Forecasting at low voltage levels can be challenging, and different to the conventional approach of demand forecasting at the transmission level. As electricity demand is aggregated, group behaviors become clear, as shown by the emergence of a smooth diurnal pattern in Figure 1, which tend to only change slowly and are therefore relatively predictable. Disaggregate demand is much more changeable and influenced by unknown behaviors and processes. This requires a new approach to forecasting, which should be developed with the end-use in mind.
Figure 1. Average half-hourly demand for a collection of smart meters (SM), with the number of SMs indicated at the top of each panel, during a week in November 2013. As the number of smart meters increases the time series becomes smoother and more predictable.
Peak demand is typically the limiting factor in the capacity of distribution networks, set by the maximum power a cable of transformer can handle. Therefore, day-ahead forecasts of the peak demand could be useful from both utilities perspective (e.g. in setting dynamic prices), and the consumers perspective (e.g. for scheduling battery or EV charging).
Another aspect to consider is that electricity demand is hierarchical from the meter, feeder, secondary substation, primary substation level, and above. Respecting this reality in our forecasting models can help improve accuracy and enable more coordinated decisions at different levels of the network. A plot of the daily peak demand at the primary substation level is shown on Figure 2 for a hypothetical hierarchy constructed from the bottom-up, using smart meter data.
Figure 2. Daily peak demand for a hypothetical (& small!) primary substation constructed from aggregate smart meter data. At this level of aggregation there is seasonal, weekday, and temperature dependencies which help inform forecasting models.
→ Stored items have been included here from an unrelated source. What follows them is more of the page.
U2NiHgSn2 in P-6m2
functional: PET-OMat-S (machine-learned potential)
second-order elastic constant C44: 56.60 GPa
Hill-averaged Poisson ratio: 0.333
vL (polycrystal): 3.127 km/s
vt (polycrystal): 1.565 km/s
Debye characteristic temperature from elastic data: 187.2 K

Ag3SnF7 in R3m
functional: PET-MAD-S 1.6 (machine-learned potential)
second-order elastic constant C44: 16.63 GPa
Hill-averaged Poisson ratio: 0.377
vL (polycrystal): 3.558 km/s
vt (polycrystal): 1.580 km/s
Debye characteristic temperature from elastic data: 220.5 K

InAlPAs in P3m1, on the lattice of InAlPSb
functional: DFT (PBEsol)
second-order elastic constant C44: 27.16 GPa
Hill-averaged Poisson ratio: 0.182
vL (polycrystal): 4.618 km/s
vt (polycrystal): 2.879 km/s
Debye characteristic temperature from elastic data: 315.1 K

ZrRuFePb in F-43m
functional: DFT (PBEsol)
second-order elastic constant C44: 88.32 GPa
Hill-averaged Poisson ratio: 0.301
vL (polycrystal): 5.078 km/s
vt (polycrystal): 2.711 km/s
Debye characteristic temperature from elastic data: 356.5 K

Mg2Hg2SSe3 in R3m
functional: PET-OMat-S (machine-learned potential)
second-order elastic constant C44: 13.90 GPa
Hill-averaged Poisson ratio: 0.344
vL (polycrystal): 3.490 km/s
vt (polycrystal): 1.704 km/s
Debye characteristic temperature from elastic data: 187.9 K

PbFCl-type ZrOS
functional: PET-OMat-S (machine-learned potential)
second-order elastic constant C44: 82.21 GPa
Hill-averaged Poisson ratio: 0.288
vL (polycrystal): 6.957 km/s
vt (polycrystal): 3.794 km/s
Debye characteristic temperature from elastic data: 523.4 K

PbHg3S4 in P-43m
functional: DFT (PBEsol)
second-order elastic constant C44: 7.78 GPa
Hill-averaged Poisson ratio: 0.435
vL (polycrystal): 2.978 km/s
vt (polycrystal): 1.011 km/s
Debye characteristic temperature from elastic data: 113.3 K

Sr3Mg3In2Ga in P-62m
functional: DFT (PBEsol)
second-order elastic constant C44: 35.57 GPa
Hill-averaged Poisson ratio: 0.272
vL (polycrystal): 3.798 km/s
vt (polycrystal): 2.126 km/s
Debye characteristic temperature from elastic data: 230.1 K

ZrNi2Sn in P6_3/mmc
functional: SevenNet-l3i5 (machine-learned potential)
second-order elastic constant C44: 35.11 GPa
Hill-averaged Poisson ratio: 0.385
vL (polycrystal): 4.548 km/s
vt (polycrystal): 1.971 km/s
Debye characteristic temperature from elastic data: 261.5 K
experimental value: ZrNi2Sn (Heusler, Fm-3m): Debye temperature 318 K

BaPbBr in R-3m
functional: vdW-DF-cx
second-order elastic constant C44: 20.70 GPa
Hill-averaged Poisson ratio: 0.329

SbGaS3 in R3m
functional: PET-OMAD-S+D3(BJ) (machine-learned potential)
second-order elastic constant C44: 15.09 GPa
Hill-averaged Poisson ratio: 0.376

U2PN2 in P-3m1
functional: SevenNet-0 (machine-learned potential)
second-order elastic constant C44: 83.25 GPa
Hill-averaged Poisson ratio: 0.299
vL (polycrystal): 4.589 km/s
vt (polycrystal): 2.455 km/s
Debye characteristic temperature from elastic data: 322.4 K

L10 VRh
functional: MACE-MPA-0 (machine-learned potential)
second-order elastic constant C44: 93.15 GPa
Hill-averaged Poisson ratio: 0.318
vL (polycrystal): 5.995 km/s
vt (polycrystal): 3.098 km/s
Debye characteristic temperature from elastic data: 431.6 K

RbIF6 in R-3m
functional: PET-MAD-S 1.6 (machine-learned potential)
second-order elastic constant C44: 5.90 GPa
Hill-averaged Poisson ratio: 0.262
vL (polycrystal): 2.824 km/s
vt (polycrystal): 1.605 km/s
Debye characteristic temperature from elastic data: 204.4 K

Rb2SrCdSb2 in P-4m2
functional: PET-OMAD-S (machine-learned potential)
second-order elastic constant C44: 7.58 GPa
Hill-averaged Poisson ratio: 0.278
vL (polycrystal): 2.686 km/s
vt (polycrystal): 1.490 km/s
Debye characteristic temperature from elastic data: 147.7 K

In7P2As3Sb2 in R3m
functional: PET-OMat-S (machine-learned potential)
second-order elastic constant C44: 19.99 GPa
Hill-averaged Poisson ratio: 0.287
Vickers hardness HV from an empirical formula: 3.385 GPa
vL (polycrystal): 3.813 km/s
vt (polycrystal): 2.083 km/s
Debye characteristic temperature from elastic data: 221.1 K

RuIrNi3Al5 in P4mm
functional: PET-OMat-S (machine-learned potential)
second-order elastic constant C44: 113.2 GPa
Hill-averaged Poisson ratio: 0.278
vL (polycrystal): 6.185 km/s
vt (polycrystal): 3.433 km/s
Debye characteristic temperature from elastic data: 487.8 K

Sc3Au2Cu in P-3m1
functional: MACE-MPA-0 (machine-learned potential)
second-order elastic constant C44: 35.75 GPa
Hill-averaged Poisson ratio: 0.298
vL (polycrystal): 3.940 km/s
vt (polycrystal): 2.114 km/s
Debye characteristic temperature from elastic data: 263.2 K

Mg3AuIn2 in P4/mmm
functional: MACE-MPA-0 (machine-learned potential)
second-order elastic constant C44: 15.68 GPa
Hill-averaged Poisson ratio: 0.352
vL (polycrystal): 3.125 km/s
vt (polycrystal): 1.495 km/s
Debye characteristic temperature from elastic data: 179.6 K

CaZnSb2 in I4/mmm
functional: PET-OMAD-S (machine-learned potential)
second-order elastic constant C44: 21.36 GPa
Hill-averaged Poisson ratio: 0.255
vL (polycrystal): 3.692 km/s
vt (polycrystal): 2.117 km/s
Debye characteristic temperature from elastic data: 240.9 K

Mn7Fe in I4/mmm
functional: SevenNet-0 (machine-learned potential)
second-order elastic constant C44: 114.2 GPa
Hill-averaged Poisson ratio: 0.395

SrZrIrAl in F-43m
functional: DFT (r2SCAN)
second-order elastic constant C44: 11.96 GPa
Hill-averaged Poisson ratio: 0.415
vL (polycrystal): 4.073 km/s
vt (polycrystal): 1.556 km/s
Debye characteristic temperature from elastic data: 195.4 K

Li5HF4 in R-3m
functional: PET-MAD-S 1.6+D3(BJ) (machine-learned potential)
second-order elastic constant C44: 50.60 GPa
Hill-averaged Poisson ratio: 0.177
vL (polycrystal): 7.667 km/s
vt (polycrystal): 4.802 km/s
Debye characteristic temperature from elastic data: 794.8 K

Pt6CdAl in P4/mmm
functional: PET-OMat-S (machine-learned potential)
second-order elastic constant C44: 76.91 GPa
Hill-averaged Poisson ratio: 0.376
vL (polycrystal): 3.904 km/s
vt (polycrystal): 1.743 km/s
Debye characteristic temperature from elastic data: 233.6 K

Of course peak demand intensity is only one half of the problem; considering the time-of-peak is also very relevant. There is significant diversity in the time-of-peak characteristics at the smart meter level, driven by individual behaviours, as shown in Figure 3. Therefore, the goal of our research is to forecast bivariate quantities of daily peak intensity and timing at these different voltage levels, with a view to create coherent probabilistic forecasts of these quantities.
Figure 3. Histogram of the time-of-peak in a hypothetical hierarchy at the smart meter (sm), feeder (fdr), and substation (ss,ps) levels. At the SM level of aggregation the time-of-peak is spread over the full day, and as the aggregation level increases peaks become more concentrated in the evening.
Finally, there is no one-size-fits all approach to forecasting disaggregate demand, given the diversity of behaviours. To illustrate, Figure 4 shows the autocorrelation and partial autocorrelation function of the daily peak demand intensity for 4 smart meters. This suggests that using auto-regressive type models could be successful at some, and not at others. Thanks for reading!
Figure 4. Autocorrelation (acf) and partial autocorrelation (pacf) plots of daily peak demand at 5 smart meters. There is a diversity of characteristics of the time series suggesting that different model formulations will work better at different meters, e.g. autoregressive type models could perform well at N0655, but not N0304. Clustering smart meters into similar groups will help address this problem.